The Case Against Class Actions, Kind Of
Professor Deborah Hensler comments on arguments for ending class-action lawsuits in BusinessWeek.
For years, the U.S. Chamber of Commerce and other business groups have tried to slow the proliferation of class actions. The reason seems obvious enough: Corporations don’t relish the prospect of being ordered to pay huge settlements to thousands of customers who band together and sue over faulty products or bad behavior. Yet the chamber argues the real reason class actions should be curbed is that they’re ineffective: Many of the cases are dropped or get thrown out by the judge. And even when the plaintiffs win money—like in 2011, when Bank of America (BAC) agreed to pay $410 million to settle complaints about its overdraft fees—a lot of the money goes into the pockets of plaintiffs’ lawyers, not regular Joes. In the BofA case, attorneys came away with $123 million.
It’s hard to say whether this is true in most cases, in part because the courts don’t keep records on how class actions are resolved. So last year, the chamber hired attorneys at Mayer Brown to conduct a detailed study tallying up the winners and losers. A major firm that represents the chamber and big companies including Medtronic (MDT) and Nestlé (NESN:VX), Mayer Brown isn’t exactly an impartial arbiter. Still, the report’s conclusions, released in December, are illuminating—for reasons its authors might not have anticipated.

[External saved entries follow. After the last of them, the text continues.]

- monoclinic PbSO3 (space group No. 11): DFT-HSE06 computed band gap 4.51 eV
- monoclinic Na2SiO2(OH)2 (space group No. 5): DFT-HSE06 computed least direct gap 6.48 eV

Simulation summary

formula	symmetry	system	method	remark	isotropic part of the ²⁹Si hyperfine tensor [MHz]	axial spin-dipolar term b of the ²⁹Si A-tensor (A∥ = a_iso + 2b) [MHz]
diamond cubic Si	Fd-3m, cubic	N_Si-Au_Si, charge +1, spin 1/2, about C1 symmetry, nucleus: Si with 4 Si at 2.35 to 2.39 Å, 5.97 Å from the atom with the most spin	HSE06 hybrid DFT	the isotropic part lacks core polarization	-11.7	-3.06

First-principles data

TPSS run on diamond cubic Si (space group Fd-3m) (remark: without LO-TO splitting) finished: highest zone-center phonon = 508 cm-1 [measured: highest zone-centre phonon = 520 cm⁻¹ (Raman scattering)]
DFT-PBEsol run on CoCl2, two-dimensional crystal, uniaxially strained by -1.5% along a shortest lattice vector (remark: without LO-TO splitting) finished: highest zone-center phonon = 270 cm-1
Calculations on Ca$_2$Co$_3$Au (R$\bar{3}$m) with PBEsol yield a heat of formation of -0.08 eV atom⁻¹.
Calculations on OsHBr$_6$ (C2/m) (at 2 GPa) with TPSSh yield a maximum local spin moment of 1.782 μB.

| formula | space group | system | method | result |
|---|---|---|---|---|
| Ge1 Ni1 Pt3 Si3 | Pm, No. 6 | indium substitutional on silicon (next to 2 Ge, 1 Ni and 5 Pt), 1 in 12 | PBEsol | electronic DOS in a window of about ±0.4 eV centered on the Fermi energy 0.267 states/eV per atom |
| zincblende SnGe | - | - | PBE | electronic DOS in a window of about ±0.4 eV centered on the Fermi energy 0.080 states/eV per atom |
| WVS3Se | P3m1 | - | LDA | electronic DOS in a window of about ±0.4 eV centered on the Fermi energy 0.377 states/eV per atom; spin polarisation near the Fermi level -6.19 %; maximum atom-resolved spin moment 0.375 μB |
| WGeSi | I4mm | neutral W vacancy, 27-atom cell | LDA | electronic DOS in a window of about ±0.4 eV centered on the Fermi energy 0.200 states/eV per atom |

DFT results

RhH₃ (space group R-3c), spin-unpolarized; DFT-r2SCAN; volume 7 Å³/atom
SbSBr (space group Pmc2₁); r²SCAN+D4; density 4.68 g/cm³ [observed: SbSBr (Pnma): density = 4.94 g/cm³ (298 K, X-ray)]
V₂Rh₄GeAs (space group P4/mmm); DFT-PBE; largest atomic moment 1.23 μB; magnetisation 0.00 T; size of the spin polarisation at Fermi level 0.0 %; lead of parallel spins over the best other order -4.4 meV per magnetic atom
LiGaH₄ (space group Cmcm); DFT-r2SCAN; calculated least direct gap 5.61 eV
CrTiO3(OH) (space group Pmc21); r²SCAN+U; density 4.04 g/cm³; energy above competing phases 15 meV/atom
Li2BaOs2O7 (space group I4/mmm); DFT-r2SCAN; largest atomic moment 1.00 μB; magnetisation 0.00 T; lead of parallel spins over the best other order -298 meV per magnetic atom
KFeF5 (space group C2/c); r²SCAN+U; calculated band gap 1.7 eV
EuClF (space group Pnma); DFT-r2SCAN; volume 19 Å³/atom
MnRhO4 (space group P-421m); r²SCAN+U; largest atomic moment 2.54 μB; magnetisation 0.00 T; size of the spin polarisation at Fermi level 0.0 %; lead of parallel spins over the best other order -5 meV per magnetic atom
KIn₄Cl₅ (space group Immm); DFT-HSE06; calculated band gap 2.2 eV
TlBa₂NbO₆ (space group Fm-3m); HSE06 with spin-orbit coupling; excess of the least direct gap over the band gap by HSE06 with spin-orbit coupling 0.32 eV; narrowing of HSE06's band gap by spin-orbit coupling 0.04 eV
K₄V₂O₇ (space group C2/m); DFT-HSE06; calculated least direct gap 5.12 eV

Simulation summary

When a Zn atom (neighbours O at 1.95, 1.99, 2.04 and 2.09 Å; nearest metal Ga at 2.78 Å; 2.13 Å from the defect) at an O vacancy (charge +2; the missing O was bonded to 1 Ga and 3 Zn; nearest metals Zn at 2.1 Å, Zn at 2.6 Å, Zn at 2.7 Å, Ga at 2.9 Å and In at 3.5 Å) in amorphous-phase InGaZnO4 is calculated with HSE06 on r2SCAN geometries (remark: such values missed their lab check; a learned potential made the glass), the quadrupole coupling C_Q of ⁶⁷Zn is 22.4 MHz and the field-gradient asymmetry η is 0.31.
We ran r2SCAN with semicore states on a Zn atom (bonded to 4 O at 1.93 to 1.99 Å) in amorphous In-Ga-Zn-O (In:Ga:Zn = 1:1:4) (pristine, quenched model 2) (remark: such values missed their lab check; a learned potential made the glass) and found that its quadrupole coupling C_Q of ⁶⁷Zn is 10.7 MHz.
We ran r²SCAN on a Zn atom (bonded to 4 O; 3.80 Å from the defect) at an O vacancy (charge 0; the missing O was bonded to 1 In and 3 Zn; nearest metals In at 1.6 Å, Zn at 1.8 Å, Zn at 2.3 Å, Zn at 2.4 Å and Ga at 3.6 Å) in amorphous In-Ga-Zn-O (In:Ga:Zn = 1:1:2) (remark: such values missed their lab check; a learned potential made the glass) and found that its quadrupole coupling C_Q of ⁶⁷Zn is 27.0 MHz and its field-gradient asymmetry η is 0.72.
When a Zn atom (bonded to 4 O; 3.47 Å from the defect) at an O vacancy (charge +2; the missing O was bonded to 2 In and 2 Zn; nearest metals In at 1.6 Å, Zn at 2.8 Å, In at 2.8 Å, Zn at 3.2 Å and Zn at 3.2 Å) in amorphous In-Zn-O with In:Zn = 1:3 is calculated with LAK on r2SCAN geometries (remark: such values missed their lab check; a learned potential made the glass; includes a lasting rearrangement of the glass), the quadrupole coupling C_Q of ⁶⁷Zn is 9.2 MHz.
When a Zn atom (bonded to 4 O; 3.14 Å from the defect) at an O vacancy (charge 0; the missing O was bonded to 1 Ga and 3 Zn; nearest metals Zn at 1.5 Å, Ga at 1.7 Å, Zn at 2.0 Å, Zn at 3.1 Å and Zn at 3.2 Å) in amorphous Ga-Zn-O with Ga:Zn = 1:2 is calculated with HSE06 on r2SCAN geometries (remark: such values missed their lab check; a learned potential made the glass), the quadrupole coupling C_Q of ⁶⁷Zn is -28.4 MHz.
We ran r²SCAN on a Zn atom (bonded to 4 O at 1.88 to 2.08 Å) in amorphous Ga-Zn-O with Ga:Zn = 1:5 (pristine, quenched model 2) (remark: such values missed their lab check; a learned potential made the glass) and found that its quadrupole coupling C_Q of ⁶⁷Zn is 31.0 MHz and its field-gradient asymmetry η is 0.45.
We ran r²SCAN on a Zn atom (bonded to 4 O; 3.49 Å from the defect) at interstitial H (charge +1; as a hydroxyl; nearest metals Ga at 2.4 Å, Ga at 2.4 Å, Ga at 2.7 Å, Ga at 2.8 Å and Ga at 3.2 Å) in amorphous In-Ga-Zn oxide (In:Ga:Zn = 1:2:1) (remark: such values missed their lab check; a learned potential made the glass; includes a lasting rearrangement of the glass) and found that its quadrupole coupling C_Q of ⁶⁷Zn is 27.5 MHz and its field-gradient asymmetry η is 0.31.
We ran HSE06 on r2SCAN geometries on a Zn atom (bonded to 5 O at 1.97 to 2.10 Å) in amorphous In-Ga-Zn-O (In:Ga:Zn = 5:1:6) (pristine, quenched model 4) (remark: such values missed their lab check; a learned potential made the glass; the sign means little, as η is near 1) and found that its quadrupole coupling C_Q of ⁶⁷Zn is 21.5 MHz.
We ran LAK on r2SCAN geometries on a Zn atom (with a share of the trapped electrons; neighbours O at 1.92, 2.17 and 2.19 Å; nearest metal Ga at 2.45 Å; 1.56 Å from the defect) at an O vacancy (charge 0; the missing O was bonded to 1 Ga and 2 Zn; nearest metals Zn at 1.6 Å, Ga at 1.6 Å, Zn at 2.2 Å, Zn at 2.6 Å and Ga at 3.3 Å) in amorphous In-Ga-Zn-O (In:Ga:Zn = 1:3:6) (remark: such values missed their lab check; a learned potential made the glass) and found that its quadrupole coupling C_Q of ⁶⁷Zn is -28.6 MHz and its field-gradient asymmetry η is 0.83.
We ran LAK on r2SCAN geometries on a Zn atom (bonded to 3 O; to 4 O without the defect; 1.80 Å from the defect) at an O vacancy (charge 0; the missing O was bonded to 1 In, 1 Ga and 2 Zn; nearest metals In at 1.5 Å, Ga at 1.8 Å, Zn at 1.8 Å, Zn at 2.8 Å and Ga at 3.7 Å) in amorphous In-Ga-Zn oxide (In:Ga:Zn = 2:1:1) (remark: such values missed their lab check; a learned potential made the glass) and found that its quadrupole coupling C_Q of ⁶⁷Zn is -18.3 MHz.
When a Zn atom (bonded to 3 O; 2.44 Å from the defect) at interstitial H (charge -1; as a hydroxyl; nearest metals Zn at 2.3 Å, Zn at 2.4 Å, Zn at 2.4 Å, Zn at 2.5 Å and In at 2.8 Å) in amorphous In-Zn-O with In:Zn = 1:5 is calculated with r²SCAN (remark: such values missed their lab check; a learned potential made the glass; it may ionize in a larger cell; metals trap two of the electrons, and in HSE06 such forms are almost never as stable as charge +1), the quadrupole coupling C_Q of ⁶⁷Zn is 46.7 MHz and the field-gradient asymmetry η is 0.24.
We ran r2SCAN with semicore states on a Zn atom (bonded to 4 O at 1.92 to 2.12 Å) in amorphous In-Ga-Zn-O (In:Ga:Zn = 3:1:2) (pristine, quenched model 7) (remark: such values missed their lab check; a learned potential made the glass) and found that its quadrupole coupling C_Q of ⁶⁷Zn is -28.8 MHz.
When a Zn atom (bonded to 4 O at 1.91 to 2.03 Å) in amorphous In-Ga-Zn oxide (In:Ga:Zn = 1:3:2) (defect-free, quenched sample 7) is calculated with HSE06 on r2SCAN geometries (remark: such values missed their lab check; a learned potential made the glass), the quadrupole coupling C_Q of ⁶⁷Zn is -16.2 MHz.
We ran HSE06 on r2SCAN geometries on a Zn atom (bonded to 4 O; 3.05 Å from the defect) at interstitial H (charge -1; as H on metal; nearest metals Ga at 1.6 Å, Ga at 2.4 Å, Zn at 2.5 Å, Zn at 3.0 Å and In at 3.5 Å) in amorphous In-Ga-Zn-O (In:Ga:Zn = 2:2:1) (remark: such values missed their lab check; a learned potential made the glass; usually not the lowest form at this charge; includes a lasting rearrangement of the glass) and found that its quadrupole coupling C_Q of ⁶⁷Zn is 13.6 MHz.
We ran LAK on r2SCAN geometries on a Zn atom (bonded to 4 O; 3.88 Å from the defect) at an O vacancy (charge +2; the missing O was bonded to 3 In and 2 Zn; nearest metals Zn at 2.2 Å, In at 2.4 Å, In at 2.4 Å, Zn at 2.4 Å and In at 2.6 Å) in amorphous In-Zn-O with In:Zn = 1:2 (remark: such values missed their lab check; a learned potential made the glass) and found that its quadrupole coupling C_Q of ⁶⁷Zn is 23.3 MHz.
When a Zn atom (bonded to 4 O; 3.85 Å from the defect) at interstitial H (charge -1; as a hydroxyl; nearest metals In at 2.5 Å, In at 2.6 Å, In at 2.6 Å, In at 2.7 Å and Zn at 3.4 Å) in amorphous In-Ga-Zn-O (In:Ga:Zn = 5:1:3) is calculated with LAK on r2SCAN geometries (remark: such values missed their lab check; a learned potential made the glass; it may ionize in a larger cell; metals trap two of the electrons, and in HSE06 such forms are almost never as stable as charge +1; includes a lasting rearrangement of the glass), the quadrupole coupling C_Q of ⁶⁷Zn is -21.9 MHz.
When a Zn atom (bonded to 4 O at 1.91 to 2.12 Å) in amorphous In-Zn oxide (In:Zn = 2:1) (defect-free, quenched sample 1) is calculated with r²SCAN (remark: such values missed their lab check; a learned potential made the glass), the quadrupole coupling C_Q of ⁶⁷Zn is 21.1 MHz and the field-gradient asymmetry η is 0.66.
When a Zn atom (neighbours O at 1.90, 1.91 and 1.99 Å; nearest metal Zn at 2.94 Å; 2.82 Å from the defect) at interstitial H (charge +1; as a hydroxyl; nearest metals Zn at 2.4 Å, Ga at 2.6 Å, Ga at 2.6 Å, Zn at 2.8 Å and Zn at 2.8 Å) in amorphous Ga-Zn oxide (Ga:Zn = 5:1) is calculated with HSE06 on r2SCAN geometries (remark: such values missed their lab check; a learned potential made the glass), the quadrupole coupling C_Q of ⁶⁷Zn is 46.2 MHz and the field-gradient asymmetry η is 0.07.
We ran HSE06 on r2SCAN geometries on a Zn atom (with a share of the trapped electrons; neighbours O at 1.88 and 1.94 Å; nearest metal In at 2.60 Å; 4.47 Å from the defect) at interstitial H (charge -1; as a hydroxyl; nearest metals Zn at 2.5 Å, In at 2.8 Å, In at 2.8 Å, Ga at 3.0 Å and Ga at 3.1 Å) in amorphous In-Ga-Zn-O (In:Ga:Zn = 4:1:1) (remark: such values missed their lab check; a learned potential made the glass; it may ionize in a larger cell; metals trap two of the electrons, and in HSE06 such forms are almost never as stable as charge +1) and found that its quadrupole coupling C_Q of ⁶⁷Zn is 48.5 MHz and its field-gradient asymmetry η is 0.40.
We ran HSE06 on r2SCAN geometries on a Zn atom (bonded to 4 O; 2.89 Å from the defect) at interstitial H (charge +1; as a hydroxyl; nearest metals Zn at 2.5 Å, Zn at 2.6 Å, In at 2.8 Å, Zn at 2.9 Å and Zn at 3.0 Å) in amorphous In-Ga-Zn oxide (In:Ga:Zn = 2:1:2) (remark: such values missed their lab check; a learned potential made the glass) and found that its quadrupole coupling C_Q of ⁶⁷Zn is 25.5 MHz.
When a Zn atom (bonded to 4 O at 1.87 to 2.35 Å) in amorphous In-Ga-Zn oxide (In:Ga:Zn = 4:2:3) (defect-free, quenched sample 6) is calculated with LAK on r2SCAN geometries (remark: such values missed their lab check; a learned potential made the glass; the sign means little, as η is near 1), the quadrupole coupling C_Q of ⁶⁷Zn is -33.7 MHz.
When a Zn atom (bonded to 3 O; to 4 O without the defect; 2.79 Å from the defect) at an O vacancy (charge +2; the missing O was bonded to 2 In and 2 Zn; nearest metals In at 2.2 Å, In at 2.3 Å, Zn at 2.4 Å, Zn at 2.8 Å and Zn at 3.0 Å) in amorphous In-Ga-Zn-O (In:Ga:Zn = 3:1:1) is calculated with HSE06 on r2SCAN geometries (remark: such values missed their lab check; a learned potential made the glass), the quadrupole coupling C_Q of ⁶⁷Zn is 50.3 MHz.
We ran LAK on r2SCAN geometries on a Zn atom (bonded to 4 O; 3.97 Å from the defect) at interstitial H (charge -1; as H on metal; nearest metals In at 2.0 Å, In at 2.0 Å, Zn at 2.8 Å, In at 2.9 Å and In at 3.8 Å) in amorphous In-Zn-O with In:Zn = 1:1 (remark: such values missed their lab check; a learned potential made the glass; usually not the lowest form at this charge; the sign means little, as η is near 1) and found that its quadrupole coupling C_Q of ⁶⁷Zn is 21.5 MHz.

The way the system is set up, there’s little incentive to share details. Corporations don’t want to reveal what they’ve had to pay out, and plaintiffs’ lawyers don’t want their fees to make headlines. Until that information is made public, “we don’t have the data that would enable a policymaker who really cares about the facts to make a wise decision,” says Deborah Hensler, a class-action scholar at Stanford Law School. She argues that, for all their flaws, class actions are an effective deterrent to corporate misbehavior.
It wouldn’t be difficult to unearth the numbers, says Hensler: “There’s no reason why a judge can’t order lawyers to submit a report to the court at the end of a case, detailing how much money was actually claimed by class members, how many of them came forward, how much money was collected—and more.”